**Work required**
Read the court opinion in State v. Hood and state how many counts the information contained.

**Text**
★ ★ ★
Supreme Court of Arizona

January 4, 1950

STATE
v.
HOOD

The judgment is affirmed.

V. L. Hash, Phoenix, and Virginia Hash, Phoenix, for appellant.

Fred O. Wilson, Attorney General, Maurice Barth, Assistant Attorney General, Chas. Rogers, Assistant Attorney General, Warren L. McCarthy, County Attorney, Phoenix for appellee.

Stanford, Justice. La Prade, C. J., and Udall, Phelps, and De Concini, JJ., concurring.

OPINION

Stanford, Justice.

[69 Ariz. 295] This is an appeal from a conviction and sentence in the Superior Court for the

Page 369

crimes of kidnapping and assault with the intent to commit rape.

The information contained two counts, one for each offense. The crimes were charged to have been committed by defendant on the 11th day of June, 1948. The child involved was a girl of the age of four years. The kidnapping occurred at approximately 3 P.M. near the home of the child northwest of the City of Phoenix. The child at that time was taking some empty coke bottles to a nearby store. Defendant stopped his car and asked the child where she was going and advised her that he would take her and get her a coke. The child got into the car and after taking her to several places in the evening of said date, defendant took her to a remote spot in Papago Park located some six miles east of the City of Phoenix, said place being a desert park. While at the park defendant removed the child's sun-suit and underpants, and unzippered his own trousers and shorts. In a further attempt to carry out the desire on his part, the child cried out and the defendant crawled into the back seat of the car and went to sleep.

At approximately 4:30 A.M., June 12th, defendant drove from Papago Park to Van Buren Street, west on Van Buren Street to 24th Street, then north to McDowell Road, being one mile, and then east to the Rollerdome Skating Rink. The car was left at that point because of lack of gas, and the two walked west on McDowell Road to an auto court located in the 2000 block where defendant used a telephone. Defendant then, with the child, went to a lawn chair in the yard of the auto court and there the child went to sleep. The owner being suspicious notified police, and upon their arrival defendant claimed to be the father of the child and claimed that he was on his way to work and was taking the baby to a nursery. After defendant was taken into custody the little girl was awakened and asked if the defendant was her father. She said that he was not. When taken to the police station he was allowed to call his minister and after a private talk with him the defendant admitted the things above related.

After trial in the Superior Court a verdict of guilty on the two counts charged was rendered by the jury and after judgment and imposition of sentence by the [69 Ariz. 296] court, defendant gave his notice of appeal to this court, the notice of appeal being from the order of the Superior Court denying defendant's motion for new trial and from the judgment rendered thereon.
★ ★ ★
**Supplied records**
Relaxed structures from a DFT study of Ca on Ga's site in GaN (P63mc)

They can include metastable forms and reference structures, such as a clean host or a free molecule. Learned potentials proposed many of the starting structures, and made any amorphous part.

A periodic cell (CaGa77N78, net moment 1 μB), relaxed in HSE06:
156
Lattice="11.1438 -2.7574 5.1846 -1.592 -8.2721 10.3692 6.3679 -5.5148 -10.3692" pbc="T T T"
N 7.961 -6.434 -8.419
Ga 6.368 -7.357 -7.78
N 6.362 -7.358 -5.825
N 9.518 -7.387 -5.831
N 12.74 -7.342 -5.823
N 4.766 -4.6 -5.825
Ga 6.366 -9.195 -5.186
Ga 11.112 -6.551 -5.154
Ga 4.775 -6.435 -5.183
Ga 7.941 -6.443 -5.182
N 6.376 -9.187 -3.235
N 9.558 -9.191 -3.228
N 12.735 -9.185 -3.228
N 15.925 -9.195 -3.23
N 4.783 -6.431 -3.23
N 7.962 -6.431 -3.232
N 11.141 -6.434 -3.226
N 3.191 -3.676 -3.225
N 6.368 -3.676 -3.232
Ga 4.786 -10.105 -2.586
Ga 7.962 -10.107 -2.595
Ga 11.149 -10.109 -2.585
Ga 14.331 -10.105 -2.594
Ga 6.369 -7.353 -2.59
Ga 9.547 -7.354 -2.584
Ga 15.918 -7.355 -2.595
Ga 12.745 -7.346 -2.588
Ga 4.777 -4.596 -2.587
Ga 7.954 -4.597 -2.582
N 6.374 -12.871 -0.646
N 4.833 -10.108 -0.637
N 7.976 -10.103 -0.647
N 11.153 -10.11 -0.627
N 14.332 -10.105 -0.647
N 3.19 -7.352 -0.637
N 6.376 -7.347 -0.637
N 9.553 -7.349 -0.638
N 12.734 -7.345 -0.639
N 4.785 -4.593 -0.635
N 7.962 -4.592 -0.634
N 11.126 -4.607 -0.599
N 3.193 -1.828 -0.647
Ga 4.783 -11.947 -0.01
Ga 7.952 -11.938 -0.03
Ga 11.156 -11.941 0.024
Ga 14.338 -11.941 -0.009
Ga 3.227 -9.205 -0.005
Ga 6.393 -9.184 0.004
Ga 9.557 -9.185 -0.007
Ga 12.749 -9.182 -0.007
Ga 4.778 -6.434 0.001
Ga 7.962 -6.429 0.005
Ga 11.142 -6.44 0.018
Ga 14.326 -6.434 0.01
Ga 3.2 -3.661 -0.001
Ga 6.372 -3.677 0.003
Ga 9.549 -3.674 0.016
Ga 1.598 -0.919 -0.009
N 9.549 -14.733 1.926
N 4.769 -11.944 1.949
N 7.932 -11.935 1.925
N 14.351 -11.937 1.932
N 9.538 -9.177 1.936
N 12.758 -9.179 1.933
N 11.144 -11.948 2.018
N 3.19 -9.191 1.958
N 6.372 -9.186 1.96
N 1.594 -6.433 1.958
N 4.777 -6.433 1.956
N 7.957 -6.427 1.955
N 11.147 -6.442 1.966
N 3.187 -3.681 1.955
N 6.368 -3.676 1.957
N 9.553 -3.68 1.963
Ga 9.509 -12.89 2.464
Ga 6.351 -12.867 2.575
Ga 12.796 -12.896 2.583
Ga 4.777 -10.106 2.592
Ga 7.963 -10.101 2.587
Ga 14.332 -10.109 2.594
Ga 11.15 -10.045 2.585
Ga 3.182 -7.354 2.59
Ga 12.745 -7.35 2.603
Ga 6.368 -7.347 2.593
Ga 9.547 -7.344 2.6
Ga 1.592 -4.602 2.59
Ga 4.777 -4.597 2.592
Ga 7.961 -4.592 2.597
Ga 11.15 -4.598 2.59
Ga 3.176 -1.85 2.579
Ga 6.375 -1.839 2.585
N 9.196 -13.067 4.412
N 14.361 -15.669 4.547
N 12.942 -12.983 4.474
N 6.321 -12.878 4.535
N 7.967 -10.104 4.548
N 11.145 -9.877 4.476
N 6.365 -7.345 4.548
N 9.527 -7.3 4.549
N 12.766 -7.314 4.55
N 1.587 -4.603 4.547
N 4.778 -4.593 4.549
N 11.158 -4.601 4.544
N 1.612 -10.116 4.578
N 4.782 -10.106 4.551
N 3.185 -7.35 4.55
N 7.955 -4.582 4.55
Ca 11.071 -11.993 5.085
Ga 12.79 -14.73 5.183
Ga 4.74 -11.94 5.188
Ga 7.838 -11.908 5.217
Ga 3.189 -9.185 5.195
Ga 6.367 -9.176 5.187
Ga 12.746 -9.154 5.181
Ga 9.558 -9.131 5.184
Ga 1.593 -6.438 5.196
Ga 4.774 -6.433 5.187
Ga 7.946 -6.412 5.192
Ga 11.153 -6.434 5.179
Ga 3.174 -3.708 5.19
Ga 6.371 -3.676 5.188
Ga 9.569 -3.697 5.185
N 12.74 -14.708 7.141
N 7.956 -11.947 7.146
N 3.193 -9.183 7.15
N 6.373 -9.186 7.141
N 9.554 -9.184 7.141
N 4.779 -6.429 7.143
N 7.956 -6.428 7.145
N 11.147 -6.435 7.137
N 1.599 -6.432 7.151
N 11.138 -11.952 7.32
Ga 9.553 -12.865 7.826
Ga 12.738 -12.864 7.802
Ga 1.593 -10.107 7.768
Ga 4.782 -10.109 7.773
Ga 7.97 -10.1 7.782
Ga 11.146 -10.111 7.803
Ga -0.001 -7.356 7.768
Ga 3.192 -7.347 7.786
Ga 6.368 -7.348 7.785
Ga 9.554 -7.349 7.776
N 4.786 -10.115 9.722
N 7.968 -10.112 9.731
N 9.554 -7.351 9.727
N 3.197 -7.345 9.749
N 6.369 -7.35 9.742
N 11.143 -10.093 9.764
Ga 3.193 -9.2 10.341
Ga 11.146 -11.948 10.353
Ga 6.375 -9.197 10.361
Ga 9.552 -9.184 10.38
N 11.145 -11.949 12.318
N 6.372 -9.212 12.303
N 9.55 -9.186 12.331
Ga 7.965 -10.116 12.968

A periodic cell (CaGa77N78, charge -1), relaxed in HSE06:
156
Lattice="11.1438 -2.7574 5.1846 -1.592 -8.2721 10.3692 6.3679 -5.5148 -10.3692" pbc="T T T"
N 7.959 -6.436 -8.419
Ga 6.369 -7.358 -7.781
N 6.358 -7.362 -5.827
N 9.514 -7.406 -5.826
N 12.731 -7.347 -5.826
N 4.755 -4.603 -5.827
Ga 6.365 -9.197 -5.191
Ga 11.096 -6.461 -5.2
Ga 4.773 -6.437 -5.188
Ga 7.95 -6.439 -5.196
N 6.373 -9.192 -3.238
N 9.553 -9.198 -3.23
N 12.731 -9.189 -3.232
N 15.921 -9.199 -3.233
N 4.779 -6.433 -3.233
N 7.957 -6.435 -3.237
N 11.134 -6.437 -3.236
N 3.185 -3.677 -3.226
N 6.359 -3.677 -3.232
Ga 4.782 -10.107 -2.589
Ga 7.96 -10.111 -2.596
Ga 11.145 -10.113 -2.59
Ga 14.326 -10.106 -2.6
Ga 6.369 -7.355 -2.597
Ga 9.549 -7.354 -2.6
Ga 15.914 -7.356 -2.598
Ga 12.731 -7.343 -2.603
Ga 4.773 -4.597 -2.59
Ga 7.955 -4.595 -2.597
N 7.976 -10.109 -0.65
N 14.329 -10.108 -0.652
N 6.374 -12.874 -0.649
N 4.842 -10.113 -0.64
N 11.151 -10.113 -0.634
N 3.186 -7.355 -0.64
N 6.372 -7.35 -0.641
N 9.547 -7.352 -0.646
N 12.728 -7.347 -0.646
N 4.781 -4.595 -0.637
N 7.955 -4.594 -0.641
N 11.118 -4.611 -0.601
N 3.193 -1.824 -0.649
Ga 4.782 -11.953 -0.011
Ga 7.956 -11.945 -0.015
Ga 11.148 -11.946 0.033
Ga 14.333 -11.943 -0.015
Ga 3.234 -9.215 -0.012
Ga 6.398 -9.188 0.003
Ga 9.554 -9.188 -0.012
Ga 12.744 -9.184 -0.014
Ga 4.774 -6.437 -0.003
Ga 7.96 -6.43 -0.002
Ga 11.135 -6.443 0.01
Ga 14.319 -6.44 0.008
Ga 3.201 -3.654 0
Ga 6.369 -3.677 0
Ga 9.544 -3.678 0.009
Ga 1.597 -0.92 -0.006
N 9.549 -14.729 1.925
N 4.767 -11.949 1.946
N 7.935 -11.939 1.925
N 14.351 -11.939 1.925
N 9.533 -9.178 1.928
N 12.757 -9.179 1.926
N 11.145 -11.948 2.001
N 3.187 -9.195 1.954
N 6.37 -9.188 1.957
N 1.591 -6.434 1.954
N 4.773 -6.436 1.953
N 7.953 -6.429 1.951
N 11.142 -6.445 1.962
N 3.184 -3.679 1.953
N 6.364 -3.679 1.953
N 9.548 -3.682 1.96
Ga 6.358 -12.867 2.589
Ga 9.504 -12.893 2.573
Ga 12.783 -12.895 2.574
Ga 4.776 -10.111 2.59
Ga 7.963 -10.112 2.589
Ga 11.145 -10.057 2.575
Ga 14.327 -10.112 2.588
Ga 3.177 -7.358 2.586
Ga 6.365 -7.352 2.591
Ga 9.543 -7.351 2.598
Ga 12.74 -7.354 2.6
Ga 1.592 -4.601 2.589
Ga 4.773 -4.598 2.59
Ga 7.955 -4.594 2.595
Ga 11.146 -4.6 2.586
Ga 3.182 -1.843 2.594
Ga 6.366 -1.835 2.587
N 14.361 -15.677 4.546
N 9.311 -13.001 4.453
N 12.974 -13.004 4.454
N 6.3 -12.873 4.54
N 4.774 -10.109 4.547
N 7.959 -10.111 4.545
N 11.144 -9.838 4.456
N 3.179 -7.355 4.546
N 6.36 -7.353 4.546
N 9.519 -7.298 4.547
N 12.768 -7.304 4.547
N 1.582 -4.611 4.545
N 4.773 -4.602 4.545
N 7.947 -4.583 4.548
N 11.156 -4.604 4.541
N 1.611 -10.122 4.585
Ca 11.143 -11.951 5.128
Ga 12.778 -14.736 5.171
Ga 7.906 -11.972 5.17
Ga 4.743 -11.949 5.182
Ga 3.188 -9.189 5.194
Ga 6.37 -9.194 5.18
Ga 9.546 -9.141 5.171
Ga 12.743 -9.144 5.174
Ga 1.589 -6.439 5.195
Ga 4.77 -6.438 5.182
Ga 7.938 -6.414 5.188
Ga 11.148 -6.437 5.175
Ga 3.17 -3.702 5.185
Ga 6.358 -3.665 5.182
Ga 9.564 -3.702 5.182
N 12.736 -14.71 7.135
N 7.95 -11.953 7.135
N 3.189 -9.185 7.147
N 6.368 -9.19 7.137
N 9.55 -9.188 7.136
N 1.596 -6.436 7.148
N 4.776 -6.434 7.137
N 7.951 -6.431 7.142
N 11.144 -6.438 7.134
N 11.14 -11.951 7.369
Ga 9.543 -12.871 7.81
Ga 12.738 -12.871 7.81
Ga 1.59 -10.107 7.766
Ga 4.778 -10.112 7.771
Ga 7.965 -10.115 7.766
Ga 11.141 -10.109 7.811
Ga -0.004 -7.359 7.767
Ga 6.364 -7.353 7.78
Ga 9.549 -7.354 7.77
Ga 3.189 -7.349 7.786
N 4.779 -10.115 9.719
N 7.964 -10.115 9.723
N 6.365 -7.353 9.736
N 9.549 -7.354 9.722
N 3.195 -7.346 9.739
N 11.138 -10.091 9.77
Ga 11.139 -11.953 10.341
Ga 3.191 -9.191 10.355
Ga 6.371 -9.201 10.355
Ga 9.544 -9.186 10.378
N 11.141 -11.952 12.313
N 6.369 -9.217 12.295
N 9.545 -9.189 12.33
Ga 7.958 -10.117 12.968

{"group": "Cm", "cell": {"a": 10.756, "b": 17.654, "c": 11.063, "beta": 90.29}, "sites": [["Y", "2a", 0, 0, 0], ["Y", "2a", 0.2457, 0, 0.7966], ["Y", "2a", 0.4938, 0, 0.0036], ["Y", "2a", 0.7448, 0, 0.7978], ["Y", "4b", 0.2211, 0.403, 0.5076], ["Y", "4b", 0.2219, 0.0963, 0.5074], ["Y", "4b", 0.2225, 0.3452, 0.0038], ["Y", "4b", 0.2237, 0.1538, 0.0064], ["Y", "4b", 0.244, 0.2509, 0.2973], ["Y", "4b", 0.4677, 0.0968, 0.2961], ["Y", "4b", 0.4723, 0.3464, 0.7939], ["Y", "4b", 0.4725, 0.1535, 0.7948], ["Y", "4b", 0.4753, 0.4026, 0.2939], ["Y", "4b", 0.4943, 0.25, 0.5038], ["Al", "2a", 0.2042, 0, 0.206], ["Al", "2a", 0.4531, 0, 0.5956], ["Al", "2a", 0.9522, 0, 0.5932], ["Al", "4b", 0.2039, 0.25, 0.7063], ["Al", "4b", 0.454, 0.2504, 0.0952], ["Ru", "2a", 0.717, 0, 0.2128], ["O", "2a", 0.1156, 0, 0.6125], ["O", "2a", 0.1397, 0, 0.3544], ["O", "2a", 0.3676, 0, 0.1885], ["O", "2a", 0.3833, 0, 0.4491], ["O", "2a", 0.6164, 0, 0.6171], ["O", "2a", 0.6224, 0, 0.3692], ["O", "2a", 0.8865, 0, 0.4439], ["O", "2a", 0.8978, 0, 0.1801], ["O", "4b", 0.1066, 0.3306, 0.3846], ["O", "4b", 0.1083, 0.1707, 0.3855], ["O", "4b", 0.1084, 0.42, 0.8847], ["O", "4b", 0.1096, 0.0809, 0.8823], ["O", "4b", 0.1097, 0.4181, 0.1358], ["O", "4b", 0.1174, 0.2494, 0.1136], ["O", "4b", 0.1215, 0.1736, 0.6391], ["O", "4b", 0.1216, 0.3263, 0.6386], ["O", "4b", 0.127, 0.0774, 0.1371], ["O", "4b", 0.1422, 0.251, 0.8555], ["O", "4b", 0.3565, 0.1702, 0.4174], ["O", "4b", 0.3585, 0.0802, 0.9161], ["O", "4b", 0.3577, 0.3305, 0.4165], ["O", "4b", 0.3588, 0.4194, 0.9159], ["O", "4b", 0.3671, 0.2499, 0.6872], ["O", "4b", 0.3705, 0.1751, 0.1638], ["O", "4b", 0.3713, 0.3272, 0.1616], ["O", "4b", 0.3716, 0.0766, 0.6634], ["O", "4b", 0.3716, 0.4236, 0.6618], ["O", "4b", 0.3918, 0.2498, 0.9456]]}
★ ★ ★
**Exercise answer**
The information contained two counts, one for each offense.